EXTRACT PROVIDED
= Beginning of Section =
Love for the outdoors must run in families because why else would Emily Gilbert decide to hike the Appalachian Trail?
Emily, the daughter of Placerville resident Jim Gilbert, took up the challenge a year and a half ago. Both her parents worked for the National Park Service and for Emily the trip may have been, in her words, “a patriotic journey falling in love with different bits of America.”
The 2,180-mile Appalachian Trail is a daunting trek that stretches from Springer Mountain, Ga. to Katahdin, Maine. A part of the National Park System, it crosses 14 states and annually attracts thousands of hikers. However, only one person in four actually finishes the hike.
Emily picked up the trail in Georgia in early April of 2010 and finished four months later in Maine. Along the way she regaled friends and relatives with regular e-mail updates of her adventures and observations.
Part of her baptism at the beginning of the hike, along with developing blisters, was receiving a nickname. Her nickname ended up being “Emily Maple,” which was a name left over from her high school days. Other hikers were called “Gingersnap,” “Landfill,” “Orange Moon,” “False Start,” “Opus,” “Fig,” and “Mountain Squid.”
The nicknames were part of the camaraderie and general sense of community that Emily came to appreciate during the hike. In what is generally described as “Trail Magic,” she marveled at the unexpected kindnesses shown by other hikers and residents who lived adjacent to the trail. “My first trail magic,” said Emily, “occurred after a 17-mile hike in 85-degree weather when a group of female hikers named the ‘Trail Dames’ made food to give to the hikers passing through. It was actually Easter that day; so exciting to have some chocolaty treats for the road!”
More magic occurred later in the trip when she and other hikers met two women passing out candy bars to hikers, when a Baptist church made lunch for them, and when people gave them rides along the way. “It’s been luscious to be around this kind of kindness,” she said.
Community was also to be found at night when hikers gathered at the three-sided shelters scattered along the trail. According to Emily, there were about 500 of them. Most of the time she slept outside with other campers or in the tent she brought along. Other times she stayed at hostels or occasionally at a bed-and-breakfast in one of many small towns she passed through. Later, when she got to New Hampshire, she stayed in a “luxurious” hut with a real floor and enjoyed hearty meals that were served to those who paid or worked for their meals.
= End of Section =
REQUIRED WORK
Using the Appalachian Trail article above, explain in one or two sentences why Emily counted her encounter with the "Trail Dames" as "Trail Magic."

PROVIDED RECORDS
= Beginning of Section =
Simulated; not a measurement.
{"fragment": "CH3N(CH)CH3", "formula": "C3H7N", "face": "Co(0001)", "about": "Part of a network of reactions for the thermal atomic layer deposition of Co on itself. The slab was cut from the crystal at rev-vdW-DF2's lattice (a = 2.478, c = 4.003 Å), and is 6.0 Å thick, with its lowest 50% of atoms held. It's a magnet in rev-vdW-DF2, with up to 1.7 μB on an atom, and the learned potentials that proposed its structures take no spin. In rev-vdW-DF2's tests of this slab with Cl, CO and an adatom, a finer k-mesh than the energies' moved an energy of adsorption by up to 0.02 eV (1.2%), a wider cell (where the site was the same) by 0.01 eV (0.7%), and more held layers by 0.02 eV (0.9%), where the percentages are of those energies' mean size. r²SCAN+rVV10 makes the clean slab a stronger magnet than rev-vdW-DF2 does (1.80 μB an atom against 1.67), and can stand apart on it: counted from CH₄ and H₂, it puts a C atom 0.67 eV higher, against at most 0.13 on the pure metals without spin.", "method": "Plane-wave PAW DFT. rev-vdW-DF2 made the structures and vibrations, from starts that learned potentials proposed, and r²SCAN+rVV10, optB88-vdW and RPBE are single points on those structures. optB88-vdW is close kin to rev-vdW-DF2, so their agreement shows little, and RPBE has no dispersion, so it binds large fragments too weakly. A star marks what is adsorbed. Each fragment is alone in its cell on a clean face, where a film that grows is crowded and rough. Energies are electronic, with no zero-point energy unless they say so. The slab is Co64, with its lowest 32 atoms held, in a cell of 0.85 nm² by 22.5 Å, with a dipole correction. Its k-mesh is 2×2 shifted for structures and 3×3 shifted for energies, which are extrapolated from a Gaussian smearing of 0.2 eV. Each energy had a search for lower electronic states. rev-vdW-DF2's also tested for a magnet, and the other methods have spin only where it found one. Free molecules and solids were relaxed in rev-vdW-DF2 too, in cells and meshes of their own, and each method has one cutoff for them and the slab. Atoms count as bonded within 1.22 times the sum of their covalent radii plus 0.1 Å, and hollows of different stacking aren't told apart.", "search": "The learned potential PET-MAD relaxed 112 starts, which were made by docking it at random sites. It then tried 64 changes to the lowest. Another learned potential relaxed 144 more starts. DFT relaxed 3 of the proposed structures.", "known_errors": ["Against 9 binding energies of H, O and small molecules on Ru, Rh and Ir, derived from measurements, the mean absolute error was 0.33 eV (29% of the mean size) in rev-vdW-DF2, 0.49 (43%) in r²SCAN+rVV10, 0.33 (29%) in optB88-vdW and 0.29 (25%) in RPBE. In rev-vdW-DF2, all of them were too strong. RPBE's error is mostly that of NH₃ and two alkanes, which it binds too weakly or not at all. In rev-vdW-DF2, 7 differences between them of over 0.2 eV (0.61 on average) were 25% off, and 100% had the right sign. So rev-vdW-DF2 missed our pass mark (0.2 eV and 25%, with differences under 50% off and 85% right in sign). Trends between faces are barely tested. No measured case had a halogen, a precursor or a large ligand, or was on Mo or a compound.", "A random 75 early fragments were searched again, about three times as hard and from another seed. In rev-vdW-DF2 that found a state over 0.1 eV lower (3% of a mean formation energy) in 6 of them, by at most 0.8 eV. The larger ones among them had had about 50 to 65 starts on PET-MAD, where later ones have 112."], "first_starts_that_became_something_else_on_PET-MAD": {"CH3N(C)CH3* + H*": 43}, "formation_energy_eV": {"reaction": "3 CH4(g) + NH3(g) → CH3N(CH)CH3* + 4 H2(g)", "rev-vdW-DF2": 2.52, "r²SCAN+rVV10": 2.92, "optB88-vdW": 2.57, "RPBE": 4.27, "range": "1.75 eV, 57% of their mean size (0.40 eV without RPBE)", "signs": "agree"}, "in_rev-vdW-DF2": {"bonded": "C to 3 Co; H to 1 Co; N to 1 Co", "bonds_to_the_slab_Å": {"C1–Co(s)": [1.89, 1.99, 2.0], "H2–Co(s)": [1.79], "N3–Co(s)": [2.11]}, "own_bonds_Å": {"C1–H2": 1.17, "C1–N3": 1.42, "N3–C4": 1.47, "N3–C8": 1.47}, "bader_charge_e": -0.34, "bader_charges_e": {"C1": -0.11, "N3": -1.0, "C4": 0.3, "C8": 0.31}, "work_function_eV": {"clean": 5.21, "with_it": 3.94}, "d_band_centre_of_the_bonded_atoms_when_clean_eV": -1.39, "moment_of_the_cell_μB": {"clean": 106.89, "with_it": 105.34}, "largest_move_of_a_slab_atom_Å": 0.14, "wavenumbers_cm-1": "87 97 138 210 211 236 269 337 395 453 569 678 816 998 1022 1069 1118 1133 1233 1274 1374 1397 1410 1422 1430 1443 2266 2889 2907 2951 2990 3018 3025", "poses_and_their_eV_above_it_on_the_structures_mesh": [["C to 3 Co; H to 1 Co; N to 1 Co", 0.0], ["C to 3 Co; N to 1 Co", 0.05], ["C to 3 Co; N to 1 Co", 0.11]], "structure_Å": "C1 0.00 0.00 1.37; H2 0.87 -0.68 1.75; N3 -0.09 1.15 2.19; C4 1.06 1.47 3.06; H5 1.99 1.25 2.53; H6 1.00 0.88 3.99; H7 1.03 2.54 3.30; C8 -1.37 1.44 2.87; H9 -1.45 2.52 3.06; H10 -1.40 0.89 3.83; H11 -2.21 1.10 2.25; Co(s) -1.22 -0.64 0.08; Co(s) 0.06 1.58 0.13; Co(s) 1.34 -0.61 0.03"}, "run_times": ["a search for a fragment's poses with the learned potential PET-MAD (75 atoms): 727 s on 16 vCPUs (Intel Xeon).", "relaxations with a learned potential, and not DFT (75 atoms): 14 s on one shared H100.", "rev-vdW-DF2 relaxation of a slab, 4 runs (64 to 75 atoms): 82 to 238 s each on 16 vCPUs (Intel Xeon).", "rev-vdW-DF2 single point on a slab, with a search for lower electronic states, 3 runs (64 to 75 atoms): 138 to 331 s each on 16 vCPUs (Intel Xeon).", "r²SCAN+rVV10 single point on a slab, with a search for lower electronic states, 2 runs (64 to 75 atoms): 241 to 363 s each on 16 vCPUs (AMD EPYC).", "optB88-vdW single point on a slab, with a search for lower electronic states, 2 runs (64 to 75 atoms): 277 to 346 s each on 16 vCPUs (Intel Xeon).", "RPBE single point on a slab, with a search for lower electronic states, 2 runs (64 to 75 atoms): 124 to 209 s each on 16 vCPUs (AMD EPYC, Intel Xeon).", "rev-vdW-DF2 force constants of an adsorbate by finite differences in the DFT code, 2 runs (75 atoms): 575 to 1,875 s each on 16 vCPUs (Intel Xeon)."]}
= End of Section =
= Beginning of Section =
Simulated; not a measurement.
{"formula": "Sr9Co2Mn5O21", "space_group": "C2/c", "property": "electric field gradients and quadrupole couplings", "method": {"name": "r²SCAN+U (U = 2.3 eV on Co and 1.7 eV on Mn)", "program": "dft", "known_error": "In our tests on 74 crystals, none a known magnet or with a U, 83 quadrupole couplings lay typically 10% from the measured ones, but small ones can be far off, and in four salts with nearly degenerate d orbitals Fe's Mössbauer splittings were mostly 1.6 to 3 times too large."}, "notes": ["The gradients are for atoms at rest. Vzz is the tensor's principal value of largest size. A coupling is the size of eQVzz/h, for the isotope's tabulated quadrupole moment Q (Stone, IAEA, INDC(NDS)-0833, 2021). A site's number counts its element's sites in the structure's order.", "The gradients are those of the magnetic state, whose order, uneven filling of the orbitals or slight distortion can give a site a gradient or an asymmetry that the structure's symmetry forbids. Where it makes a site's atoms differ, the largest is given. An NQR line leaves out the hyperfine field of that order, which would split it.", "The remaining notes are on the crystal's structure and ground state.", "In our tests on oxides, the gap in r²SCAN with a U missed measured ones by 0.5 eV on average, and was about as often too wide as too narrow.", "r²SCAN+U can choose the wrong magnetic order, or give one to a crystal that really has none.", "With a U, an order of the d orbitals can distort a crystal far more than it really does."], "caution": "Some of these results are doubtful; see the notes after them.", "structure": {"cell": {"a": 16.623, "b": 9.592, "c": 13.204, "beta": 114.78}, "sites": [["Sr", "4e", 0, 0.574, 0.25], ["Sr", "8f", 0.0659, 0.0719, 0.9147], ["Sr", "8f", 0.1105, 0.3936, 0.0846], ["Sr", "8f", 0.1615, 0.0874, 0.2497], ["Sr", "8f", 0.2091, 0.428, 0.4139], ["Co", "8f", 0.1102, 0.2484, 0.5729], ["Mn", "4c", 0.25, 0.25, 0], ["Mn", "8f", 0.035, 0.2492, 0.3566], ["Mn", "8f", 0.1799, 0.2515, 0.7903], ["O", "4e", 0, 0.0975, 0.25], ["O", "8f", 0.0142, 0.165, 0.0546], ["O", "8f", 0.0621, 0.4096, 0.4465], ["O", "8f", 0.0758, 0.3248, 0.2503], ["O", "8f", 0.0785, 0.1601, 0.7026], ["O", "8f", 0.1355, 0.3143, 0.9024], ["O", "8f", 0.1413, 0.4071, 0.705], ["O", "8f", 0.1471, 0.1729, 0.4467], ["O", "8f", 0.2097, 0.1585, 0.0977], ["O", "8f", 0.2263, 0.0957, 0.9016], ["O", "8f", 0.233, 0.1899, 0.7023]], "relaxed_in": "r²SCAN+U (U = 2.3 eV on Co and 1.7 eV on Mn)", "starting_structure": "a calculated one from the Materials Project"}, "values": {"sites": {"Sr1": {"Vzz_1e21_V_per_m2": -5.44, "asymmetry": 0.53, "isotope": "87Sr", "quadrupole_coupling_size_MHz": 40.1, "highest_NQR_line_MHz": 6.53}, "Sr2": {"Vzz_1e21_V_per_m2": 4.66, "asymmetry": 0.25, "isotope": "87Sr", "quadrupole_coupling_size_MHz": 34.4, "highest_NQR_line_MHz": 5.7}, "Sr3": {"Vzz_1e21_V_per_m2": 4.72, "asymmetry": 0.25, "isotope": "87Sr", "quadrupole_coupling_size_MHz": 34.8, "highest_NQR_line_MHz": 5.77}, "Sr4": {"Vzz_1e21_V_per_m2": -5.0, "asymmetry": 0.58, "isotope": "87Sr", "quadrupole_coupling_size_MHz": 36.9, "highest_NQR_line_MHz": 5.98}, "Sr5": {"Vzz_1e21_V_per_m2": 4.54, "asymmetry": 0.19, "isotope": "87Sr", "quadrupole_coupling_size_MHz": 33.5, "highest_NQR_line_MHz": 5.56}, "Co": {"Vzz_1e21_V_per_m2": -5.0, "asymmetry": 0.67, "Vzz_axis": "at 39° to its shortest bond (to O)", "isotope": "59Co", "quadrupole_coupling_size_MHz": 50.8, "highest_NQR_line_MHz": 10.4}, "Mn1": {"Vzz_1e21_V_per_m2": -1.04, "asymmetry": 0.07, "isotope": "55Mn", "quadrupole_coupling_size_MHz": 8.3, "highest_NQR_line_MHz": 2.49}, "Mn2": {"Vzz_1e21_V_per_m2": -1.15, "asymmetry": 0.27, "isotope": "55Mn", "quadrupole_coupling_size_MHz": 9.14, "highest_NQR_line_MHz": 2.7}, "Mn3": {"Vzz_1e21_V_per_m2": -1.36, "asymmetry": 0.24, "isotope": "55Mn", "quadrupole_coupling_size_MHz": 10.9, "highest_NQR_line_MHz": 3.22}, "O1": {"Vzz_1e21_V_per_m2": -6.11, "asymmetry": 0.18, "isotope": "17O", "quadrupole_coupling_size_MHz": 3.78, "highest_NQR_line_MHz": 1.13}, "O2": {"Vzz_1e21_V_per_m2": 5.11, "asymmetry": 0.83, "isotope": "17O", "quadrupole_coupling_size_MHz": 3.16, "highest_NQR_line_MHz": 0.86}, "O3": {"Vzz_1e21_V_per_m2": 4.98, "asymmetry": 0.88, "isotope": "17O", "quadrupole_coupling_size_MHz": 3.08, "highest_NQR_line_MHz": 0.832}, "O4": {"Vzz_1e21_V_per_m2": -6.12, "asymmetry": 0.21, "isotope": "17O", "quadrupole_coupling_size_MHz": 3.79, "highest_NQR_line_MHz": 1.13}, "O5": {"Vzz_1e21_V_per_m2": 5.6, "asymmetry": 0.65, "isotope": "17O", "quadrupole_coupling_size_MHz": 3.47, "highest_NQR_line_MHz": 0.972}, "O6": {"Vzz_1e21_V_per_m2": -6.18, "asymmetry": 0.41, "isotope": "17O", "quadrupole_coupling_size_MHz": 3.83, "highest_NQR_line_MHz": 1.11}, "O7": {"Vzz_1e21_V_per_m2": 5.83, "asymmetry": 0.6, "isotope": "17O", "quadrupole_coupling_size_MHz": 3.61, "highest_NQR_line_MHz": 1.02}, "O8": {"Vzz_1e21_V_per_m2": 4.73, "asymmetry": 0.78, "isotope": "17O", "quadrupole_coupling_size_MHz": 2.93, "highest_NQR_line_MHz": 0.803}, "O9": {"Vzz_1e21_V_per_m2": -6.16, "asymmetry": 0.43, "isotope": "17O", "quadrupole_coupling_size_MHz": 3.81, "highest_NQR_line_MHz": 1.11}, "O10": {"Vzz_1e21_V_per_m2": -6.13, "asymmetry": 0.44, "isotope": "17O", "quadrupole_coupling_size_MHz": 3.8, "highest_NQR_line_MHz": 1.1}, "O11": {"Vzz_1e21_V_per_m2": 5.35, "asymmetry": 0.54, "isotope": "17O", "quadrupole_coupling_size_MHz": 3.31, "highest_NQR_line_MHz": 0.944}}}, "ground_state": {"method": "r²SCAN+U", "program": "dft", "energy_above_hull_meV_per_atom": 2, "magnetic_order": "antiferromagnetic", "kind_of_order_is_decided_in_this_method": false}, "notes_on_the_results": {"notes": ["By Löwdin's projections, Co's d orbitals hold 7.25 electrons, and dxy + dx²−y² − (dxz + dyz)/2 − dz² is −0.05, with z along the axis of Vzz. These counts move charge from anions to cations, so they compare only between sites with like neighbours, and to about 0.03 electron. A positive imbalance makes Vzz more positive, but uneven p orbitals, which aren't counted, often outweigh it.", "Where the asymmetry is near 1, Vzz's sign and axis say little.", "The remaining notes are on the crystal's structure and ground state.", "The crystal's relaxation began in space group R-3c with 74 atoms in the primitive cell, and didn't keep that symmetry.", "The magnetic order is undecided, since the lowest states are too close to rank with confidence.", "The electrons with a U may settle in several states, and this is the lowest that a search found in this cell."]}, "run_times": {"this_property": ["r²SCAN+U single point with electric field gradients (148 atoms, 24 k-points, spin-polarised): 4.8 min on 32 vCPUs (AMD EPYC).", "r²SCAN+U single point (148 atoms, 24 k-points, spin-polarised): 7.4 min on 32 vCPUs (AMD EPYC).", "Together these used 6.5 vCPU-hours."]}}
= End of Section =
= Beginning of Section =
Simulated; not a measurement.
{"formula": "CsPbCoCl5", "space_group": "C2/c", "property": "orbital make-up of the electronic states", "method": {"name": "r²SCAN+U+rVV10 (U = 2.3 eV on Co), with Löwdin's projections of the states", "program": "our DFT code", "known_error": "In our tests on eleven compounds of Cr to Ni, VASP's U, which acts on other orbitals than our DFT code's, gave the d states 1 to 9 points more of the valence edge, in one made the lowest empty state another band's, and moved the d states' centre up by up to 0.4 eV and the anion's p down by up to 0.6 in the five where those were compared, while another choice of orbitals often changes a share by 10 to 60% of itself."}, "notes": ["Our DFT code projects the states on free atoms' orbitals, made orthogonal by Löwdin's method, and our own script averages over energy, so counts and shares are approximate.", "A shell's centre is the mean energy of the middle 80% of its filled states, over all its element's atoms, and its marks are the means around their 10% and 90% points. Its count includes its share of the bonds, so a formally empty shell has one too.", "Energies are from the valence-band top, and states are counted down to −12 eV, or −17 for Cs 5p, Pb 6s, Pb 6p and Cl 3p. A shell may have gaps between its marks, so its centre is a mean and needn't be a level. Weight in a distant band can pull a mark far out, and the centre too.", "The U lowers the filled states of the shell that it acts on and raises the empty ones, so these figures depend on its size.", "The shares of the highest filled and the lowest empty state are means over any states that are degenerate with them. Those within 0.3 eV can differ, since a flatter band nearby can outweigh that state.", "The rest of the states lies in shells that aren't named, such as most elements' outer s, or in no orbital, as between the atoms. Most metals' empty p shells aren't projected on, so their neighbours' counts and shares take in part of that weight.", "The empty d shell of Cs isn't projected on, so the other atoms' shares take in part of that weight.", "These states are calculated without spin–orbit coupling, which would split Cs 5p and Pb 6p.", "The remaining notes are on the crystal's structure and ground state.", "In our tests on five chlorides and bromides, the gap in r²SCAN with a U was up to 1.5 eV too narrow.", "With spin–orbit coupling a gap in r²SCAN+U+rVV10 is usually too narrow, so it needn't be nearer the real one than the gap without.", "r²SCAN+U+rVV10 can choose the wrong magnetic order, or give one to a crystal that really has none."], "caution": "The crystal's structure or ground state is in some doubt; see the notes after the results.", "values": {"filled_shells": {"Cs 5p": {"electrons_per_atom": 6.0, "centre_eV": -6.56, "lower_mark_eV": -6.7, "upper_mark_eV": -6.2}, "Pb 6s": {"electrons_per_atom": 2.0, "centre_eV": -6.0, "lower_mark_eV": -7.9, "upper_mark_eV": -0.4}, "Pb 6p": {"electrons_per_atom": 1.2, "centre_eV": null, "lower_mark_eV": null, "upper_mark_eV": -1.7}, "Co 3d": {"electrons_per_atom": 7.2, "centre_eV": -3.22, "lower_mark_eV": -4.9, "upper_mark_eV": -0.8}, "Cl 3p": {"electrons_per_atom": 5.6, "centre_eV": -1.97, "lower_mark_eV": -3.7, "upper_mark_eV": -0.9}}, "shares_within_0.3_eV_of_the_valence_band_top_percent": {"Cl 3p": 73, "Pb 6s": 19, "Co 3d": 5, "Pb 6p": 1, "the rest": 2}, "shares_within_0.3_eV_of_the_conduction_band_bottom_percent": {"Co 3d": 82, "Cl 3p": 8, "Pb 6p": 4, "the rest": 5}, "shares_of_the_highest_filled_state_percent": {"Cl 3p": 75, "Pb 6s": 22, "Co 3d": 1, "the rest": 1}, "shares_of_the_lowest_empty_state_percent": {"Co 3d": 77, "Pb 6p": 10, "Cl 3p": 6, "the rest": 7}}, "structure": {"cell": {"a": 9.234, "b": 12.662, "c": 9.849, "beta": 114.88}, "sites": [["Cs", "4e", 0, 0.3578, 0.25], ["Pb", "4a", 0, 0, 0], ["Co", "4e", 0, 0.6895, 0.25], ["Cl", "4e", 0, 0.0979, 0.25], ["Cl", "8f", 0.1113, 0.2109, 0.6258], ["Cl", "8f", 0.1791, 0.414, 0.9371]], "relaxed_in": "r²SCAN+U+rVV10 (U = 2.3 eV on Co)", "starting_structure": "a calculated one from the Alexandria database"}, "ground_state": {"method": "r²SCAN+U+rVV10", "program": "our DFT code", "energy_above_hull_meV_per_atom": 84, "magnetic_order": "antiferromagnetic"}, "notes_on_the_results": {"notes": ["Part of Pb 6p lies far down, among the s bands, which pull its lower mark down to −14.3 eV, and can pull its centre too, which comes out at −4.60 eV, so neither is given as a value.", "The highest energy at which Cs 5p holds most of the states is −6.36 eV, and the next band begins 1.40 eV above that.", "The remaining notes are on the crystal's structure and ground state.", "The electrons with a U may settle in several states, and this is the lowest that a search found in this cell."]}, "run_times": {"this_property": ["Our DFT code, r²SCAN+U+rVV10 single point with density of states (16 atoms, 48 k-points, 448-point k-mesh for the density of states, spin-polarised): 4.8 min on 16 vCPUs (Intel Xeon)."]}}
= End of Section =
ANSWER FOR THE TASK
"Trail Magic" refers to unexpected kindnesses shown by other hikers and by residents living next to the trail. The "Trail Dames," a group of female hikers, showed such kindness by making food for the hikers passing through, which Emily came upon after a 17-mile hike in 85-degree weather.